Rust’s ownership rules come to the rescue again, which is emphasized as the core safety feature that Rust provides over other systems languages. This means that Ruby programmers, like myself, still don’t have to be intimately acquainted with the inner-working of memory management!
Dangling References
One last thing, when passing references, there is another condition what can cause bugs called dangling references.
Dangling references are pointers to data that has been deallocated, for example:
fn main() {
let string = foo();
}
fn foo() -> &string {
let string = String::from("Hello, World!");
println("{}", string);
&string
}
In this example, foo()
returns a reference to string
. However, once foo()
’s scope ends, the memory for string
is deallocated, which means the reference will point to a invalid place in memory!

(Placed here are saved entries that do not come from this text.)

Relaxed structures: NbMoCr2C2

Films of NbMoCr2C2 with (110) faces were cut to different thicknesses. Each has the bulk's composition, and bare surfaces. The in-plane lattice was held at the bulk's, and all atoms relaxed.

NbMoCr2C2 (P4mm), relaxed in PBEsol (VASP):
{"group": "P4mm", "cell": {"a": 3.057, "c": 7.071}, "sites": [["C", "1a", 0, 0, 0.1526], ["C", "1b", 0.5, 0.5, 0.8502], ["Cr", "1a", 0, 0, 0.4228], ["Cr", "1b", 0.5, 0.5, 0.5739], ["Mo", "1b", 0.5, 0.5, 0.1553], ["Nb", "1a", 0, 0, 0.8452]]}

The (110) surface of NbMoCr2C2 (P4mm), 4.3 Å film, relaxed in r2SCAN (VASP):
12
Lattice="7.1154 0 0 0 4.3464 0 0 0 15.1617" pbc="T T F"
C 1.063 0 6.333
C 6.037 2.173 6.394
Mo 6.082 0 6.632
Nb 1.06 2.173 6.561
Cr 3.008 0 6.655
Cr 4.096 2.173 6.683
Cr 4.096 0 8.479
Cr 3.008 2.173 8.507
Mo 6.082 2.173 8.53
Nb 1.06 0 8.6
C 6.037 0 8.767
C 1.063 2.173 8.829

The (110) surface of NbMoCr2C2 (P4mm), 4.3 Å film, relaxed in PBEsol (VASP):
12
Lattice="7.0707 0 0 0 4.3228 0 0 0 15.1617" pbc="T T F"
C 1.057 0 6.335
C 5.997 2.161 6.403
Mo 6.042 0 6.636
Nb 1.058 2.161 6.565
Cr 2.984 0 6.651
Cr 4.073 2.161 6.664
Cr 4.073 0 8.498
Cr 2.984 2.161 8.511
Mo 6.042 2.161 8.526
Nb 1.058 0 8.596
C 5.997 0 8.759
C 1.057 2.161 8.826

The (110) surface of NbMoCr2C2 (P4mm), 6.5 Å film, relaxed in r2SCAN (VASP):
18
Lattice="7.1154 0 0 0 4.3464 0 0 0 17.3234" pbc="T T F"
C 1.085 0 6.321
C 6.022 2.173 6.376
Nb 1.026 2.173 6.575
Cr 3.006 0 6.671
Mo 6.115 0 6.662
Cr 4.117 2.173 6.71
Nb 1.24 0 8.662
Cr 4.08 0 8.662
C 6.08 0 8.662
C 0.996 2.173 8.662
Cr 3.03 2.173 8.662
Mo 5.87 2.173 8.662
Cr 4.117 2.173 10.614
Cr 3.006 0 10.652
Mo 6.115 0 10.662
Nb 1.026 2.173 10.748
C 6.022 2.173 10.947
C 1.085 0 11.002

The (110) surface of NbMoCr2C2 (P4mm), 6.5 Å film, relaxed in PBEsol (VASP):
18
Lattice="7.0707 0 0 0 4.3228 0 0 0 17.3234" pbc="T T F"
C 1.084 0 6.336
C 5.976 2.161 6.387
Nb 1.024 2.161 6.582
Cr 2.989 0 6.66
Mo 6.07 0 6.664
Cr 4.089 2.161 6.699
Nb 1.206 0 8.662
Cr 4.059 0 8.662
C 6.037 0 8.662
C 0.997 2.161 8.662
Cr 3.007 2.161 8.662
Mo 5.867 2.161 8.662
Cr 4.089 2.161 10.625
Cr 2.989 0 10.664
Mo 6.07 0 10.659
Nb 1.024 2.161 10.741
C 5.976 2.161 10.936
C 1.084 0 10.988

The (110) surface of NbMoCr2C2 (P4mm), 8.6 Å film, relaxed in r2SCAN (VASP):
24
Lattice="7.1154 0 0 0 4.3464 0 0 0 19.4851" pbc="T T F"
C 1.097 0 6.296
C 6.024 2.173 6.331
Nb 1.033 2.173 6.534
Mo 6.12 0 6.63
Cr 3 0 6.722
Cr 4.14 2.173 6.769
C 6.045 0 8.64
C 1.018 2.173 8.615
Mo 5.959 2.173 8.638
Nb 1.143 0 8.673
Cr 4.095 0 8.709
Cr 3.018 2.173 8.682
Cr 3.018 0 10.803
Mo 5.959 0 10.847
Nb 1.143 2.173 10.812
Cr 4.095 2.173 10.776
C 6.045 2.173 10.845
C 1.018 0 10.87
Cr 4.14 0 12.716
Cr 3 2.173 12.763
Mo 6.12 2.173 12.855
Nb 1.033 0 12.951
C 6.024 0 13.154
C 1.097 2.173 13.189

The (110) surface of NbMoCr2C2 (P4mm), 8.6 Å film, relaxed in PBEsol (VASP):
24
Lattice="7.0707 0 0 0 4.3228 0 0 0 19.4851" pbc="T T F"
C 1.095 0 6.313
C 5.978 2.161 6.349
Mo 6.076 0 6.649
Nb 1.03 2.161 6.55
Cr 2.981 0 6.714
Cr 4.109 2.161 6.761
C 1.022 2.161 8.628
Mo 5.945 2.161 8.643
Nb 1.119 0 8.674
Cr 4.073 0 8.715
C 6.001 0 8.66
Cr 2.996 2.161 8.686
Cr 2.996 0 10.799
Mo 5.945 0 10.842
Nb 1.119 2.161 10.811
Cr 4.073 2.161 10.77
C 6.001 2.161 10.825
C 1.022 0 10.857
Cr 4.109 0 12.724
Cr 2.981 2.161 12.771
Mo 6.076 2.161 12.836
Nb 1.03 0 12.935
C 5.978 0 13.136
C 1.095 2.161 13.172
Relaxed structures: Pu2O3

A uniaxial stress strained Pu2O3 along [11-20]. Positive strain is tensile. The atoms and the rest of the lattice relaxed, so that the only stress is the imposed one.

Pu2O3 (P-3m1), +1.2% uniaxial strain along [11-20], spin-polarized, relaxed in PBEsol:
{"group": "C2/m", "cell": {"a": 6.412, "b": 3.768, "c": 5.811, "beta": 90.27}, "sites": [["O", "2a", 0, 0, 0], ["O", "4i", 0.168, 0.5, 0.3574], ["Pu", "4i", 0.1681, 0.5, 0.7584]]}

Pu2O3 (P-3m1), +1.2% uniaxial strain along [11-20], spin-polarized, relaxed in r2SCAN:
{"group": "C2/m", "cell": {"a": 6.643, "b": 3.899, "c": 5.67, "beta": 90.29}, "sites": [["O", "2a", 0, 0, 0], ["O", "4i", 0.1677, 0.5, 0.3486], ["Pu", "4i", 0.1681, 0.5, 0.7638]]}

Pu2O3 (P-3m1), +2.4% uniaxial strain along [11-20], spin-polarized, relaxed in PBEsol:
{"group": "C2/m", "cell": {"a": 6.376, "b": 3.813, "c": 5.789, "beta": 90.52}, "sites": [["O", "2a", 0, 0, 0], ["O", "4i", 0.1694, 0.5, 0.3567], ["Pu", "4i", 0.1696, 0.5, 0.7582]]}

Pu2O3 (P-3m1), +2.4% uniaxial strain along [11-20], spin-polarized, relaxed in r2SCAN:
{"group": "C2/m", "cell": {"a": 6.615, "b": 3.945, "c": 5.641, "beta": 90.58}, "sites": [["O", "2a", 0, 0, 0], ["O", "4i", 0.1687, 0.5, 0.3476], ["Pu", "4i", 0.1695, 0.5, 0.7641]]}

Pu2O3 (P-3m1), +3.6% uniaxial strain along [11-20], spin-polarized, relaxed in PBEsol:
{"group": "C2/m", "cell": {"a": 6.34, "b": 3.857, "c": 5.768, "beta": 90.8}, "sites": [["O", "2a", 0, 0, 0], ["O", "4i", 0.1707, 0.5, 0.3558], ["Pu", "4i", 0.1711, 0.5, 0.7579]]}

Pu2O3 (P-3m1), +3.6% uniaxial strain along [11-20], spin-polarized, relaxed in r2SCAN:
{"group": "C2/m", "cell": {"a": 6.589, "b": 3.991, "c": 5.613, "beta": 90.87}, "sites": [["O", "2a", 0, 0, 0], ["O", "4i", 0.1697, 0.5, 0.3465], ["Pu", "4i", 0.1709, 0.5, 0.7643]]}

Pu2O3 (P-3m1), +3.6% uniaxial strain along [11-20], other dimensions held, spin-polarized, relaxed in PBEsol:
{"group": "C2/m", "cell": {"a": 6.449, "b": 3.857, "c": 5.834, "beta": 90.0}, "sites": [["O", "2a", 0, 0, 0], ["O", "4i", 0.1689, 0.5, 0.6439], ["Pu", "4i", 0.1693, 0.5, 0.2438]]}

Pu2O3 (P-3m1), +3.6% uniaxial strain along [11-20], other dimensions held, spin-polarized, relaxed in r2SCAN:
{"group": "C2/m", "cell": {"a": 6.673, "b": 3.991, "c": 5.702, "beta": 90.0}, "sites": [["O", "2a", 0, 0, 0], ["O", "4i", 0.1684, 0.5, 0.652], ["Pu", "4i", 0.1692, 0.5, 0.2382]]}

Rust prevents this at compile time by throwing an error.
error[E0106]: missing lifetime specifier
- --> src/main.rs:110:13
|
5 | fn foo() -> &String {
| ^ expected lifetime parameter
|
= help: this function's return type contains a borrowed value, but there is no value for it to be borrowed from
Rustaceans can enjoy the benefits of the ownership model without understanding the protections it provides. However, being able to comprehend the problems that ownership solves only helps to write better code without fighting against the compiler.
There’s still a bit more left to uncover about Rust ownership, but with these two posts, hopefully you’re left with enough to get started working with this elegant solution to an otherwise unwieldy problem.